→ **What to work on**
Pick every line out of the entries below that holds the string "zone", and report them.

····················

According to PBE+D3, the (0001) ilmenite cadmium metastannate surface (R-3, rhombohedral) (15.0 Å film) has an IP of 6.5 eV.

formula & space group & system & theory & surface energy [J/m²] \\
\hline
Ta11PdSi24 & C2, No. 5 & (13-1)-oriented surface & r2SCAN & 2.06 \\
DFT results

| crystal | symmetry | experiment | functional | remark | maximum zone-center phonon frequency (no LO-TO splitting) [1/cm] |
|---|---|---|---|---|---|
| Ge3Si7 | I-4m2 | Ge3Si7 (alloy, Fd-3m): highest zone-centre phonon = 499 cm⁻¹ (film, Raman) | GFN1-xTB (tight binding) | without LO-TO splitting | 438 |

····················

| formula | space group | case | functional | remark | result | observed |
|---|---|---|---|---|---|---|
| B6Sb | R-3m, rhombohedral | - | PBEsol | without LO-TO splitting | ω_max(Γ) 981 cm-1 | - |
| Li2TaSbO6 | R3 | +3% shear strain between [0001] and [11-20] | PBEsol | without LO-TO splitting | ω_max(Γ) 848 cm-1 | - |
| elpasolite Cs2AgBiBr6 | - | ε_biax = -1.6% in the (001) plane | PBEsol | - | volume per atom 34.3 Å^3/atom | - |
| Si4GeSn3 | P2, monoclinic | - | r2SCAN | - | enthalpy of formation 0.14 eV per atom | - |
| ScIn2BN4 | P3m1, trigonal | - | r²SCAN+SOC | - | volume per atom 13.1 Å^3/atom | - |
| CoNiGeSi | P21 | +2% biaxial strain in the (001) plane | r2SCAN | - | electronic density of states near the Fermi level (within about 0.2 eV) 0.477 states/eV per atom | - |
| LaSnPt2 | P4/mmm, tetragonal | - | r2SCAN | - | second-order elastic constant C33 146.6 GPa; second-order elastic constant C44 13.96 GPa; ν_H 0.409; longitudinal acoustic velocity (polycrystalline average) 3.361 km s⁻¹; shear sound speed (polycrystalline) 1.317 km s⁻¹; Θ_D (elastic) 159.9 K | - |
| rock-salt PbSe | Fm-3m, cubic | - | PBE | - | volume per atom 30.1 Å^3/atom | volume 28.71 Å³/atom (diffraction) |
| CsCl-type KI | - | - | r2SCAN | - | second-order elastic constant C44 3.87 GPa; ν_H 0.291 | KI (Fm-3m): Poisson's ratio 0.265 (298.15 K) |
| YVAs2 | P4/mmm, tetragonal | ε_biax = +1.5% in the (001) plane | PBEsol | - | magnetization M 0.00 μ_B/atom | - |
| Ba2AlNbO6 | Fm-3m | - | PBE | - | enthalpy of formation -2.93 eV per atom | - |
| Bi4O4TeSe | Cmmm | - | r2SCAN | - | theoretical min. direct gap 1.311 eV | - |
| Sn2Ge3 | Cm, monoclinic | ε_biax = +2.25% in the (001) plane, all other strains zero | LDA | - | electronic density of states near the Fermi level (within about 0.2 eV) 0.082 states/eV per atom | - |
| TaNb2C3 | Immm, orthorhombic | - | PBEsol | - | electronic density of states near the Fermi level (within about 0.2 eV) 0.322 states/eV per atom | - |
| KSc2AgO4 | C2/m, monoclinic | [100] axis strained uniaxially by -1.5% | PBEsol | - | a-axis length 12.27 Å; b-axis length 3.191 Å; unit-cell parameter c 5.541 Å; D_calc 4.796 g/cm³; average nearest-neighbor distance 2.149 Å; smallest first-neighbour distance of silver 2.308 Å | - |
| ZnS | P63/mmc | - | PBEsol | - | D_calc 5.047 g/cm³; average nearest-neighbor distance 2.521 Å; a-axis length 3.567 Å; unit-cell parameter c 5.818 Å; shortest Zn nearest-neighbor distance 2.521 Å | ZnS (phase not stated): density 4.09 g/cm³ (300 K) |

····················

→ **Exercise result**
| crystal | symmetry | experiment | functional | remark | maximum zone-center phonon frequency (no LO-TO splitting) [1/cm] |
| Ge3Si7 | I-4m2 | Ge3Si7 (alloy, Fd-3m): highest zone-centre phonon = 499 cm⁻¹ (film, Raman) | GFN1-xTB (tight binding) | without LO-TO splitting | 438 |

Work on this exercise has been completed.